I'm trying to get into Singular Value Decomposition (SVD). I've found this YouTube Lecture that contains an example. However, when I try this example in numpy I'm getting "kind of" different results. In this example the input matrix is
A = [ [1,1,1,0,0], [3,3,3,0,0], [4,4,4,0,0], [5,5,5,0,0], [0,2,0,4,4], [0,0,0,5,5], [0,1,0,2,2] ]
A = np.asarray(A)
print(A)
[[1 1 1 0 0]
[3 3 3 0 0]
[4 4 4 0 0]
[5 5 5 0 0]
[0 2 0 4 4]
[0 0 0 5 5]
[0 1 0 2 2]]
The rank of this matrix is 3 (np.linalg.matrix_rank(A)
). The lecture states that the number of singular values are the rank of the matrix, and in the example the Sigma matrix S is indeed of size 3=3. However, when I perform
U, S, V = np.linalg.svd(A)
matrix S
contains 5 values. On the other hand, the first 3 values match the one in the example, and the other 2 are basically 0. Can I assume that get more singular values than the the rank because of the numerical algorithm behind SVD and the finite representation of real numbers on computers - or something along that line?

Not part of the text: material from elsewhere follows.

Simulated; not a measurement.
{"material": "amorphous Al₀.₆Sm₀.₄O₁.₅ on GaN", "family": "amorphous insulators on GaN and silicon carbide", "design": {"channel": "GaN", "host": "Al", "guest": "Sm", "share": 0.4, "nitrogen": 0}, "what": "one cell of amorphous Al₀.₆Sm₀.₄O₁.₅", "formula": "Al26Sm18O66", "method": "Quenched from the melt with the learned potential PET-MAD, which also gave the vibrations, and relaxed with its cell in r²SCAN (our DFT code). The gap with vibrations is from one snapshot, so its difference from the gap at rest is noisy. A gap is at Γ. It passes over one filled level for every 20 anions, and up to as many empty ones that are spread over fewer than ten atoms. The optical permittivity is from r²SCAN in VASP.", "check_against_measurements": {"summary": "Barriers for holes were compared with 18 photoemission values from three groups, mostly of simple oxides on GaN. A change of insulator within one group's values was 0.63 eV off, against 1.03 eV for predicting no change, but among the metal oxides alone it was hardly better than predicting no change. Barriers for electrons failed the same check (1.6 eV off, no better than no change), and oxynitrides, the interface's own dipole and the other properties are unchecked.", "properties": {"barrier for holes": {"bar": "missed, with an error in a change of 0.63 eV, where 0.5 was allowed and predicting no change gives 1.03", "least_change_taken_as_resolved": "0.65 eV"}}, "failed": {"barrier for electrons": "an error in a change of 1.63 eV, against a bar of 0.50 and 1.60 for predicting no change"}}, "known_limit": "Against 12 measured cases on GaN and SiC, ten of this method's conduction edges were within about 0.8 eV, as often high as low. MgO's was about 3 eV too low, and that of an oxide of Al and Ti 1.5 eV too high. So a change in the barrier for electrons between insulators was no better than predicting none. Where our DFT code holds a lanthanide's 4f shell in the core, it uses pslibrary's PAW files with an added f projector. That projector was set by agreement with VASP, so a repeat in VASP isn't wholly independent.", "caveats": ["The learned potential treated Sm as Y. DFT has Sm with its 4f shell in the core, so the edges leave out any 4f levels.", "By our own rule, a cell is partly crystallised if its cations' strongest Bragg peak is over half a perfect crystal's. Glassy ones have 0.15 to 0.4 of it, and some lie between.", "The hybrid's gaps of these glasses can miss those of real films by about 2 eV either way. Silica's is 9.9 eV against a measured 8.9 (Afanas'ev and Stesmans, 2000), and MgO's barriers on GaN are 2.3 eV for holes and 0.1 for electrons, against a measured 1.2 and 2.8 (Supardan and colleagues, 2019)."], "quench_ps": 13.8, "partly_crystallised": false, "density_g_cm3": 5.136, "optical_permittivity_zz": 3.303, "gap_ev": {"r2scan": 4.173, "hse06": 5.208, "dielectric_dependent_pbe0": 6.441, "dielectric_dependent_pbe0_with_vibrations": 6.087}, "cations": {"Al": {"anions_around": 4.346, "median_bond_angstrom": 1.79}, "Sm": {"anions_around": 6.667, "median_bond_angstrom": 2.368}}, "largest_force_left_ev_angstrom": 0.048, "structure_from_learned_potential": {"lattice_angstrom": [[11.164, 0.0, 0.0], [0.0, 11.164, 0.0], [0.0, 0.0, 11.164]], "sites_fractional": [["Al", 0.9395, 0.9283, 0.1693], ["O", 0.5977, 0.3715, 0.7385], ["O", 0.3288, 0.4908, 0.1739], ["Al", 0.9282, 0.1725, 0.9767], ["O", 0.981, 0.0292, 0.0503], ["O", 0.0786, 0.4075, 0.6184], ["O", 0.5821, 0.862, 0.8279], ["Sm", 0.9028, 0.309, 0.2641], ["O", 0.0392, 0.9191, 0.3021], ["O", 0.3431, 0.2451, 0.0626], ["O", 0.9163, 0.4289, 0.4355], ["O", 0.524, 0.1718, 0.1693], ["O", 0.4586, 0.7376, 0.4711], ["O", 0.4528, 0.3797, 0.9122], ["Sm", 0.7009, 0.0941, 0.1184], ["Al", 0.8578, 0.1342, 0.7168], ["Sm", 0.3863, 0.0887, 0.6338], ["O", 0.148, 0.8674, 0.0925], ["Al", 0.567, 0.4884, 0.8715], ["Al", 0.3714, 0.273, 0.4253], ["O", 0.68, 0.6979, 0.5908], ["Al", 0.4959, 0.2807, 0.0334], ["Al", 0.3515, 0.6066, 0.0715], ["O", 0.8236, 0.5129, 0.6259], ["Sm", 0.1581, 0.0842, 0.3736], ["O", 0.3714, 0.7321, 0.1733], ["O", 0.5334, 0.5126, 0.5357], ["O", 0.6017, 0.8301, 0.0922], ["O", 0.9625, 0.4896, 0.0243], ["Al", 0.819, 0.5034, 0.9583], ["Sm", 0.0017, 0.8895, 0.7359], ["O", 0.8187, 0.6816, 0.3535], ["O", 0.4462, 0.0549, 0.8211], ["O", 0.8716, 0.5892, 0.8396], ["Al", 0.2195, 0.3299, 0.6072], ["Al", 0.9196, 0.3887, 0.5886], ["O", 0.0743, 0.2331, 0.9678], ["Sm", 0.7365, 0.5339, 0.4411], ["O", 0.465, 0.6087, 0.9551], ["O", 0.3465, 0.1526, 0.3298], ["O", 0.185, 0.1189, 0.1792], ["Sm", 0.6912, 0.9022, 0.6356], ["Al", 0.6573, 0.5185, 0.1668], ["O", 0.2654, 0.938, 0.7015], ["O", 0.241, 0.2364, 0.7619], ["Al", 0.4811, 0.7328, 0.8456], ["Al", 0.5266, 0.6614, 0.5914], ["Al", 0.4596, 0.8644, 0.1489], ["Sm", 0.4128, 0.5514, 0.3503], ["O", 0.2007, 0.6363, 0.0245], ["Al", 0.7717, 0.6362, 0.7192], ["O", 0.2035, 0.0323, 0.9173], ["O", 0.9776, 0.1616, 0.3731], ["Sm", 0.7389, 0.7924, 0.9556], ["Al", 0.4474, 0.8905, 0.4285], ["Al", 0.3264, 0.9592, 0.8485], ["O", 0.7391, 0.601, 0.0587], ["Al", 0.4943, 0.3859, 0.623], ["O", 0.2067, 0.4339, 0.907], ["O", 0.8575, 0.245, 0.6031], ["O", 0.8062, 0.9831, 0.238], ["O", 0.6865, 0.099, 0.7379], ["O", 0.0048, 0.0877, 0.7847], ["O", 0.6298, 0.6242, 0.8088], ["O", 0.4198, 0.6969, 0.7023], ["O", 0.8395, 0.227, 0.8514], ["O", 0.843, 0.2241, 0.0965], ["O", 0.8789, 0.7906, 0.1174], ["O", 0.0978, 0.7621, 0.8519], ["O", 0.2349, 0.1859, 0.5328], ["O", 0.7134, 0.2233, 0.3194], ["O", 0.4827, 0.3615, 0.3517], ["Sm", 0.2659, 0.7728, 0.5834], ["O", 0.5995, 0.187, 0.9457], ["Sm", 0.2006, 0.7829, 0.2742], ["Sm", 0.9406, 0.8072, 0.4356], ["Sm", 0.8125, 0.096, 0.4388], ["O", 0.346, 0.4148, 0.6835], ["O", 0.5929, 0.607, 0.2799], ["Sm", 0.187, 0.3628, 0.0925], ["Sm", 0.0694, 0.5655, 0.876], ["O", 0.7825, 0.4652, 0.2469], ["O", 0.2706, 0.3944, 0.4554], ["O", 0.5798, 0.3855, 0.1319], ["O", 0.2487, 0.6446, 0.4247], ["O", 0.3459, 0.8161, 0.9122], ["O", 0.8232, 0.7952, 0.7539], ["O", 0.4664, 0.2493, 0.5535], ["Al", 0.1981, 0.7823, 0.9705], ["Al", 0.6852, 0.2718, 0.8365], ["O", 0.6999, 0.4103, 0.9251], ["O", 0.2847, 0.9057, 0.4222], ["Sm", 0.9223, 0.6047, 0.1872], ["O", 0.7312, 0.9912, 0.9566], ["Al", 0.1427, 0.0237, 0.0639], ["O", 0.5102, 0.9655, 0.5502], ["Al", 0.1333, 0.1564, 0.8436], ["Al", 0.3192, 0.3626, 0.8311], ["Sm", 0.1082, 0.5008, 0.4118], ["Al", 0.5818, 0.2872, 0.2625], ["O", 0.0662, 0.4186, 0.2394], ["O", 0.7571, 0.8995, 0.4477], ["O", 0.3728, 0.9847, 0.1059], ["O", 0.0662, 0.7893, 0.5816], ["Al", 0.603, 0.0329, 0.8625], ["O", 0.5172, 0.9055, 0.293], ["O", 0.0476, 0.6723, 0.3167], ["Sm", 0.6911, 0.8101, 0.2744], ["Al", 0.3584, 0.1269, 0.1719], ["O", 0.8704, 0.0023, 0.6182]]}, "structure_after_r2scan": {"lattice_angstrom": [[11.164, 0.11, -0.112], [0.11, 11.198, -0.255], [-0.112, -0.255, 11.553]], "sites_fractional": [["Al", 0.9438, 0.9268, 0.1648], ["O", 0.5923, 0.3634, 0.743], ["O", 0.3313, 0.4998, 0.1633], ["Al", 0.9234, 0.1647, 0.9805], ["O", 0.9803, 0.0253, 0.0498], ["O", 0.0862, 0.4176, 0.6254], ["O", 0.5754, 0.8534, 0.831], ["Sm", 0.9086, 0.2965, 0.2638], ["O", 0.0513, 0.9246, 0.2873], ["O", 0.3391, 0.2471, 0.0634], ["O", 0.9184, 0.424, 0.4412], ["O", 0.5162, 0.1682, 0.1676], ["O", 0.4655, 0.7379, 0.472], ["O", 0.4547, 0.3771, 0.917], ["Sm", 0.6964, 0.0795, 0.117], ["Al", 0.8944, 0.1507, 0.7125], ["Sm", 0.4092, 0.1054, 0.6628], ["O", 0.1423, 0.8603, 0.0826], ["Al", 0.5695, 0.4806, 0.8692], ["Al", 0.3774, 0.2725, 0.43], ["O", 0.6786, 0.6953, 0.5973], ["Al", 0.492, 0.2785, 0.0343], ["Al", 0.3565, 0.607, 0.061], ["O", 0.8399, 0.5239, 0.6323], ["Sm", 0.1641, 0.0868, 0.3762], ["O", 0.3821, 0.7363, 0.1552], ["O", 0.5346, 0.5091, 0.5399], ["O", 0.602, 0.8658, 0.0962], ["O", 0.9651, 0.4812, 0.0129], ["Al", 0.8157, 0.4975, 0.9585], ["Sm", 0.004, 0.8929, 0.7393], ["O", 0.8256, 0.6836, 0.3588], ["O", 0.4353, 0.0452, 0.8542], ["O", 0.8549, 0.5968, 0.8541], ["Al", 0.2268, 0.3437, 0.5969], ["Al", 0.9289, 0.3976, 0.59], ["O", 0.0651, 0.2279, 0.9625], ["Sm", 0.741, 0.5373, 0.4427], ["O", 0.4656, 0.6059, 0.946], ["O", 0.3429, 0.1622, 0.3255], ["O", 0.1732, 0.1313, 0.1771], ["Sm", 0.686, 0.9072, 0.6426], ["Al", 0.6617, 0.5101, 0.1692], ["O", 0.2681, 0.9451, 0.7031], ["O", 0.2645, 0.2196, 0.7839], ["Al", 0.4774, 0.7249, 0.8399], ["Al", 0.5264, 0.66, 0.5905], ["Al", 0.4554, 0.8756, 0.1505], ["Sm", 0.4165, 0.5502, 0.3428], ["O", 0.2034, 0.6306, 0.014], ["Al", 0.7689, 0.6378, 0.7233], ["O", 0.1934, 0.0211, 0.9205], ["O", 0.9724, 0.1556, 0.3907], ["Sm", 0.7387, 0.7852, 0.9523], ["Al", 0.4458, 0.8899, 0.4316], ["Al", 0.3174, 0.9511, 0.8486], ["O", 0.7345, 0.5907, 0.0634], ["Al", 0.4994, 0.3866, 0.6236], ["O", 0.203, 0.4258, 0.8967], ["O", 0.8659, 0.2596, 0.613], ["O", 0.8159, 0.9811, 0.246], ["O", 0.6306, 0.1047, 0.7431], ["O", 0.0365, 0.0997, 0.7548], ["O", 0.6258, 0.6158, 0.8051], ["O", 0.4189, 0.6938, 0.6966], ["O", 0.8344, 0.1984, 0.8485], ["O", 0.838, 0.2187, 0.0943], ["O", 0.877, 0.7899, 0.117], ["O", 0.0988, 0.754, 0.8439], ["O", 0.2524, 0.1966, 0.5381], ["O", 0.7105, 0.2272, 0.3153], ["O", 0.4795, 0.358, 0.3493], ["Sm", 0.2685, 0.7819, 0.5802], ["O", 0.5983, 0.184, 0.9543], ["Sm", 0.209, 0.7841, 0.2631], ["Sm", 0.9454, 0.8276, 0.4244], ["Sm", 0.7965, 0.1086, 0.4497], ["O", 0.3496, 0.4044, 0.6875], ["O", 0.5994, 0.6061, 0.2781], ["Sm", 0.177, 0.3726, 0.0826], ["Sm", 0.0624, 0.5573, 0.8563], ["O", 0.7889, 0.462, 0.2474], ["O", 0.2741, 0.4004, 0.4582], ["O", 0.5785, 0.3807, 0.1357], ["O", 0.2533, 0.65, 0.4156], ["O", 0.3398, 0.8087, 0.9054], ["O", 0.824, 0.7936, 0.7549], ["O", 0.4831, 0.2518, 0.5457], ["Al", 0.1962, 0.7744, 0.9637], ["Al", 0.6751, 0.2508, 0.835], ["O", 0.7032, 0.399, 0.9205], ["O", 0.2842, 0.9069, 0.4204], ["Sm", 0.9257, 0.5993, 0.183], ["O", 0.7322, 0.9876, 0.9442], ["Al", 0.1481, 0.0178, 0.068], ["O", 0.5025, 0.9646, 0.554], ["Al", 0.1457, 0.155, 0.8506], ["Al", 0.3238, 0.3576, 0.832], ["Sm", 0.1065, 0.5135, 0.4123], ["Al", 0.5764, 0.2848, 0.2582], ["O", 0.0614, 0.428, 0.2398], ["O", 0.7503, 0.9083, 0.4517], ["O", 0.3473, 0.9852, 0.1225], ["O", 0.0629, 0.7979, 0.5772], ["Al", 0.5914, 0.0255, 0.8711], ["O", 0.5065, 0.9031, 0.2976], ["O", 0.051, 0.6813, 0.3118], ["Sm", 0.6894, 0.8111, 0.2755], ["Al", 0.3482, 0.1371, 0.1726], ["O", 0.857, 0.017, 0.6333]]}, "run_times": ["r²SCAN and HSE06 on the channel's crystal in our DFT code (4 atoms): 11 s on 16 vCPUs (Intel Xeon).", "melt, quench and vibrations of the glass with PET-MAD, 6 runs (110 atoms): 822 to 924 s each on 4 vCPUs (Intel Xeon).", "r²SCAN relaxation of the glass in our DFT code, 6 runs (110 atoms): 108 to 467 s each on 16 vCPUs (AMD EPYC, Intel Xeon).", "levels of the glass in our DFT code, once with HSE06 and twice with dielectric-dependent PBE0, 6 runs (110 atoms): 284 to 416 s each on 16 vCPUs (Intel Xeon).", "melt and quench of the insulator on the channel with PET-MAD, 10 runs (297 atoms): 1,193 to 1,898 s each on 16 vCPUs (AMD EPYC).", "r²SCAN relaxation of the stack in our DFT code, 10 runs (387 atoms): 485 to 856 s each on 16 vCPUs (AMD EPYC, Intel Xeon)."]}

As mentioned on this page, numpy internally uses LAPACK routine _gesdd
to get the SVD decomposition. Now, if you see _gesdd
documentation, it mentions,
To find the SVD of a general matrix A, call the LAPACK routine ?gebrd or ?gbbrd for reducing A to a bidiagonal matrix B by a unitary (orthogonal) transformation: A = QBPH. Then call ?bdsqr, which forms the SVD of a bidiagonal matrix: B = U1ΣV1H.
So, there are 2 steps involved here :
QR algorithm is an iterative algorithm, meaning you don't get an "exact" answer, but get better and better approximations with each iteration and stop if the change in values fall below a threshold, so it is "approximate" in that sense.
Thus along with the issue of numerical accuracies due to finite machine representation of reals, even if we had infinite representational capacity, we would have gotten "approximate" results(if we ran the algorithm for finite time) due to the iterative nature of the algorithm.